Low-income Americans’ financial condition has gotten worse over the last year and more shoppers are going without basic necessities.
That’s the worrying message coming from Dollar General, which sells inexpensive items and is thus considered a bellwether for low and middle-income shoppers’ health. Dollar General’s “core customers” earn under $40,000 a year, and the chain has more than 20,000 stores, primarily in rural areas.
“Our customers continue to report that their financial situation has worsened over the last year as they have been negatively impacted by ongoing inflation,” Dollar General CEO Todd Vasos said on an earnings call Thursday. “Many of our customers report they only have enough money for basic essentials, with some noting that they have had to sacrifice even on the necessities.”
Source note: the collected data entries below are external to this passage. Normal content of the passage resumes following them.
Relaxed structures: Pm-3m K3OI(100) on C2/c BiVO4(010)

1 cell of K3OI(100) on 1 of BiVO4(010), with [001] along [001]; the film is strained by −2.7% and −2.8% in the plane and +1.3% along its normal. The learned potential PET-MAD placed the film on the substrate, for up to three pairs of terminations. DFT then relaxed up to 6 Å on each side of the interface, with the rest of the substrate held and the rest of the film rigid, and the same atoms of each slab alone.

The interface (8 Bi, 4 I, 12 K, 36 O and 8 V atoms), relaxed in r2SCAN+rVV10:
68
Lattice="5.1104 0 0 0.0016 5.1177 0 0 0 56" pbc="T T F"
O 2.406 1.825 6.884
O 0.123 3.327 6.913
V 1.275 2.559 7.84
Bi 3.843 5.098 7.871
O 0.452 1.229 8.726
O 2.111 3.873 8.737
O 3.075 1.259 9.682
O 4.592 3.86 9.683
Bi 1.28 0.001 10.586
V 3.83 2.558 10.582
O 5.068 1.871 11.522
O 2.597 3.245 11.527
O 2.556 0.724 12.614
O 0.001 4.394 12.614
V 3.833 0 13.53
Bi 1.278 2.559 13.535
O 4.546 1.271 14.451
O 3.121 3.847 14.451
O 1.991 1.271 15.519
O 0.566 3.847 15.519
V 1.278 0 16.441
Bi 3.834 2.559 16.436
O 0.001 0.724 17.357
O 2.556 4.394 17.357
O 2.555 1.835 18.396
O 0.001 3.282 18.396
Bi 3.833 0 19.317
V 1.278 2.559 19.312
O 0.565 1.288 20.234
O 1.992 3.83 20.234
O 3.12 1.288 21.301
O 4.547 3.829 21.301
Bi 1.278 0 22.218
V 3.834 2.559 22.223
O 0 1.835 23.139
O 2.557 3.282 23.139
O 2.521 0.767 24.141
O 0.09 4.348 24.129
V 3.842 5.092 24.977
Bi 1.313 2.613 25.069
O 4.483 1.163 25.947
O 3.134 3.811 25.862
O 0.622 4.081 27.322
O 1.762 1.669 27.711
Bi 3.949 2.579 28.122
V 1.563 0.021 28.257
O 3.175 4.567 28.438
O 1.006 0.051 29.85
O 3.889 2.469 30.254
K 1.326 2.573 30.52
K 3.752 5.059 30.819
K 3.879 2.456 33.334
I 1.301 5.015 33.452
K 1.316 2.449 35.958
O 3.869 2.455 35.96
K 3.856 5.014 35.96
K 3.868 2.454 38.623
I 1.311 5.011 38.624
K 1.316 2.449 41.286
O 3.869 2.455 41.288
K 3.856 5.014 41.288
K 3.868 2.454 43.951
I 1.311 5.011 43.953
K 1.316 2.447 46.581
O 3.869 2.457 46.629
K 3.869 5.016 46.585
K 3.866 2.454 49.19
I 1.309 5.013 49.159

The strained slab of Pm-3m K3OI(100) alone (4 I, 12 K and 4 O atoms), relaxed in r2SCAN+rVV10:
20
Lattice="5.1104 0 0 0.0016 5.1177 0 0 0 32" pbc="T T F"
K 1.323 2.416 6.686
K 3.868 4.983 6.688
O 3.874 2.421 6.853
K 3.874 2.419 9.447
I 1.316 4.974 9.374
K 1.321 2.412 12.082
O 3.875 2.418 12.084
K 3.862 4.978 12.083
K 3.874 2.418 14.747
I 1.316 4.975 14.748
K 1.321 2.412 17.41
O 3.875 2.418 17.412
K 3.862 4.978 17.412
K 3.874 2.418 20.075
I 1.316 4.975 20.077
K 1.321 2.411 22.705
K 3.875 4.979 22.709
O 3.875 2.421 22.753
K 3.872 2.418 25.314
I 1.314 4.976 25.282

The interface (8 Bi, 4 I, 12 K, 36 O and 8 V atoms), relaxed in r2SCAN+rVV10:
68
Lattice="5.1104 0 0 0.0016 5.1177 0 0 0 56" pbc="T T F"
O 2.017 1.145 6.896
O 0.517 3.979 6.9
V 1.276 0.001 7.838
Bi 3.841 2.563 7.871
O 5.075 0.831 8.743
O 2.606 4.291 8.724
O 2.585 1.801 9.683
O 5.09 3.321 9.676
V 1.279 2.558 10.578
Bi 3.837 5.117 10.581
O 0.594 1.327 11.524
O 1.96 3.794 11.518
O 3.12 1.288 12.626
O 4.547 3.829 12.626
Bi 1.278 0 13.543
V 3.834 2.559 13.548
O 0 1.835 14.464
O 2.557 3.282 14.464
O 2.556 0.724 15.503
O 0.001 4.394 15.503
V 3.833 0 16.419
Bi 1.278 2.559 16.424
O 4.546 1.271 17.341
O 3.121 3.847 17.341
O 1.991 1.271 18.409
O 0.566 3.847 18.409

Inflation cooled in February for the first time in five months, but housing, health care and other costs remain high and are chipping away at customers’ budgets.
Dollar General said its sales at stores open for at least one year increased just 1.2% last quarter as fewer of its primary customers visited to shop because of “ongoing financial pressures.”
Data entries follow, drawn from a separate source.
Relaxed crystal structures

Cs2WOF6 (Cm), relaxed in HSE06:
{"group": "Cm", "cell": {"a": 11.263, "b": 6.555, "c": 5.481, "beta": 86.92}, "sites": [["Cs", "2a", 0.329, 0, 0.701], ["Cs", "2a", 0.657, 0, 0.3315], ["W", "2a", -0.0132, 0, -0.0173], ["O", "2a", 0.855, 0, 0.8417], ["F", "2a", 0.1426, 0, 0.1437], ["F", "2a", 0.9156, 0, 0.3107], ["F", "4b", 0.9664, 0.2827, 0.0896], ["F", "4b", 0.0713, 0.1766, 0.7437]]}

Cs2WOF6 (Cc), relaxed in HSE06:
{"group": "Cc", "cell": {"a": 16.243, "b": 6.927, "c": 11.21, "beta": 138.88}, "sites": [["Cs", "4a", 0, 0.095, 0], ["Cs", "4a", 0.1591, 0.3979, 0.8398], ["W", "4a", 0.3375, 0.0658, 0.6826], ["O", "4a", 0.4655, 0.0626, 0.9134], ["F", "4a", 0.1875, 0.0515, 0.4134], ["F", "4a", 0.2234, 0.1552, 0.6808], ["F", "4a", 0.2593, 0.1631, 0.1703], ["F", "4a", 0.3282, 0.3467, 0.6632], ["F", "4a", 0.3974, 0.1679, 0.1644], ["F", "4a", 0.4255, 0.1475, 0.6363]]}

Cs2WO3(TeO3) (P21/m), relaxed in HSE06:
{"group": "P2_1/m", "cell": {"a": 13.576, "b": 6.456, "c": 5.379, "beta": 102.3}, "sites": [["Cs", "2e", 0.0525, 0.75, 0.3168], ["Cs", "2e", 0.3258, 0.75, 0.8932], ["Te", "2e", 0.4186, 0.25, 0.4828], ["W", "2e", 0.1944, 0.25, 0.1782], ["O", "4f", 0.3175, 0.0557, 0.3502], ["O", "2e", 0.4239, 0.25, 0.8218], ["O", "4f", 0.1551, 0.038, 0.9772], ["O", "2e", 0.1128, 0.25, 0.3867]]}

K2WO3(TeO3) (P21/m), relaxed in HSE06:
{"group": "P2_1/m", "cell": {"a": 13.968, "b": 5.934, "c": 4.716, "beta": 109.34}, "sites": [["K", "2e", 0.0592, 0.75, 0.391], ["K", "2e", 0.3044, 0.75, 0.9853], ["Te", "2e", 0.4042, 0.25, 0.6404], ["W", "2e", 0.1821, 0.25, 0.1879], ["O", "4f", 0.3018, 0.0385, 0.4588], ["O", "2e", 0.4054, 0.25, 1.0288], ["O", "4f", 0.1494, 0.019, 0.9428], ["O", "2e", 0.0883, 0.25, 0.3539]]}

K2WO3(TeO3) (P213), relaxed in HSE06:
{"group": "P2_13", "cell": {"a": 8.631}, "sites": [["K", "4a", 0.5166, 0.5166, 0.5166], ["K", "4a", 0.0127, 0.0127, 0.0127], ["Te", "4a", 0.7819, 0.7819, 0.7819], ["W", "4a", 0.2631, 0.2631, 0.2631], ["O", "12b", 0.2654, 0.0612, 0.2975], ["O", "12b", 0.3073, 0.51, 0.2687]]}

Rb2WO3(TeO3) (P213), relaxed in HSE06:
{"group": "P2_13", "cell": {"a": 8.779}, "sites": [["Rb", "4a", 0.5174, 0.5174, 0.5174], ["Rb", "4a", 0.0198, 0.0198, 0.0198], ["Te", "4a", 0.7864, 0.7864, 0.7864], ["W", "4a", 0.2611, 0.2611, 0.2611], ["O", "12b", 0.2687, 0.0621, 0.2876], ["O", "12b", 0.3017, 0.5074, 0.2626]]}

Na2WO3(TeO3) (P213), relaxed in HSE06:
{"group": "P2_13", "cell": {"a": 8.449}, "sites": [["Na", "4a", 0.5284, 0.5284, 0.5284], ["Na", "4a", -0.0126, -0.0126, -0.0126], ["Te", "4a", 0.7781, 0.7781, 0.7781], ["W", "4a", 0.2919, 0.2919, 0.2919], ["O", "12b", 0.2701, 0.0935, 0.3574], ["O", "12b", 0.3661, 0.5351, 0.2945]]}

Cs2WO3(SeO3) (Pnma), relaxed in HSE06:
{"group": "Pnma", "cell": {"a": 7.728, "b": 6.797, "c": 15.201}, "sites": [["Cs", "4c", 0.3545, 0.75, 0.1982], ["Cs", "4c", 0.6193, 0.25, 0.5335], ["Se", "4c", 0.075, 0.25, 0.4273], ["W", "4c", 0.1067, 0.25, 0.2317], ["O", "4c", 0.3433, 0.25, 0.2333], ["O", "4c", 0.2414, 0.25, 0.4945], ["O", "8d", 0.0709, 0.0453, 0.1646], ["O", "8d", 0.1129, 0.0677, 0.3513]]}

Cs2WO3(TeO3) (Pnma), relaxed in HSE06:
{"group": "Pnma", "cell": {"a": 7.736, "b": 6.853, "c": 15.593}, "sites": [["Cs", "4c", 0.3556, 0.75, 0.2046], ["Cs", "4c", 0.6002, 0.25, 0.5394], ["Te", "4c", 0.0555, 0.25, 0.4261], ["W", "4c", 0.1137, 0.25, 0.2303], ["O", "4c", 0.3506, 0.25, 0.2331], ["O", "4c", 0.2332, 0.25, 0.5023], ["O", "8d", 0.0779, 0.0488, 0.1639], ["O", "8d", 0.1173, 0.0608, 0.3448]]}

Rb2WO3(SeO3) (Pnma), relaxed in HSE06:
{"group": "Pnma", "cell": {"a": 7.606, "b": 6.406, "c": 14.773}, "sites": [["Rb", "4c", 0.3446, 0.75, 0.1952], ["Rb", "4c", 0.6193, 0.25, 0.5354], ["Se", "4c", 0.0741, 0.25, 0.432], ["W", "4c", 0.0904, 0.25, 0.2304], ["O", "4c", 0.3342, 0.25, 0.2312], ["O", "4c", 0.2481, 0.25, 0.4977], ["O", "8d", 0.0583, 0.0324, 0.1614], ["O", "8d", 0.1071, 0.0559, 0.3534]]}

Tl2WO3(TeO3) (P213), relaxed in r2SCAN:
{"group": "P2_13", "cell": {"a": 8.713}, "sites": [["Tl", "4a", 0.5218, 0.5218, 0.5218], ["Tl", "4a", 0.0167, 0.0167, 0.0167], ["Te", "4a", 0.7812, 0.7812, 0.7812], ["W", "4a", 0.2675, 0.2675, 0.2675], ["O", "12b", 0.2776, 0.0652, 0.2933], ["O", "12b", 0.311, 0.5122, 0.2719]]}

Rb2WO3(TeO3) (P-43m), relaxed in r2SCAN:
{"group": "P-43m", "cell": {"a": 8.675}, "sites": [["Rb", "1a", 0, 0, 0], ["Rb", "1b", 0.5, 0.5, 0.5], ["Rb", "3c", 0, 0.5, 0.5], ["Rb", "3d", 0.5, 0, 0], ["W", "4e", 0.2484, 0.2484, 0.2484], ["Te", "4e", 0.7819, 0.7819, 0.7819], ["O", "12i", 0.2311, 0.2311, 0.4519], ["O", "12i", 0.2325, 0.2325, 0.9986]]}

Cs2WO3(TeO3) (P213), relaxed in HSE06:
{"group": "P2_13", "cell": {"a": 9.129}, "sites": [["Cs", "4a", 0.5233, 0.5233, 0.5233], ["Cs", "4a", 0.029, 0.029, 0.029], ["Te", "4a", 0.7963, 0.7963, 0.7963], ["W", "4a", 0.2689, 0.2689, 0.2689], ["O", "12b", 0.2735, 0.0784, 0.2966], ["O", "12b", 0.3158, 0.5088, 0.2611]]}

At the same time, Dollar General is seeing middle-income consumers trade down into shopping at stores in recent weeks. That’s a sign of the financial pressure on Americans making a little more money.
Dollar General also said that President Donald Trump’s tariffs on imported goods may also hurt consumer demand and lead the company to raise prices— straining its customers even further.
The company said it was “well positioned” to mitigate the impact of tariffs, as it was in 2018 and 2019, though it did raise prices then to offset tariffs.
Consumer slowdown
Many companies are noting a consumer slowdown across income levels because of inflation, tariffs and a wobbly stock market. In an interview with Fox News on Sunday, Trump declined to rule out the possibility of a recession, contributing to a stock market selloff this week.
Delta Air Lines slashed its profit outlook Monday, warning that deteriorating corporate and consumer confidence is hurting travel demand.
But lower-income customers, and the retailers that cater to them, are most vulnerable to inflation and economic changes.
Between September 2023 and September 2024, high-income households increased spending by 12%, while working-class and middle-class households decreased their spending during the same period, according to Moody’s Analytics.
Kohl’s (KSS) said Tuesday that sales could drop as much as 6% this year, sending its stock down 25%. Economic uncertainty has taken the biggest toll on lower-income consumers, Kohl’s CEO Ashley Buchanan said Tuesday on a call with analysts.
Consumers making less than $50,000 a year are “pretty constrained,” she said, and “it’s also pretty, pretty challenging” for customers making less than $100,000 annually.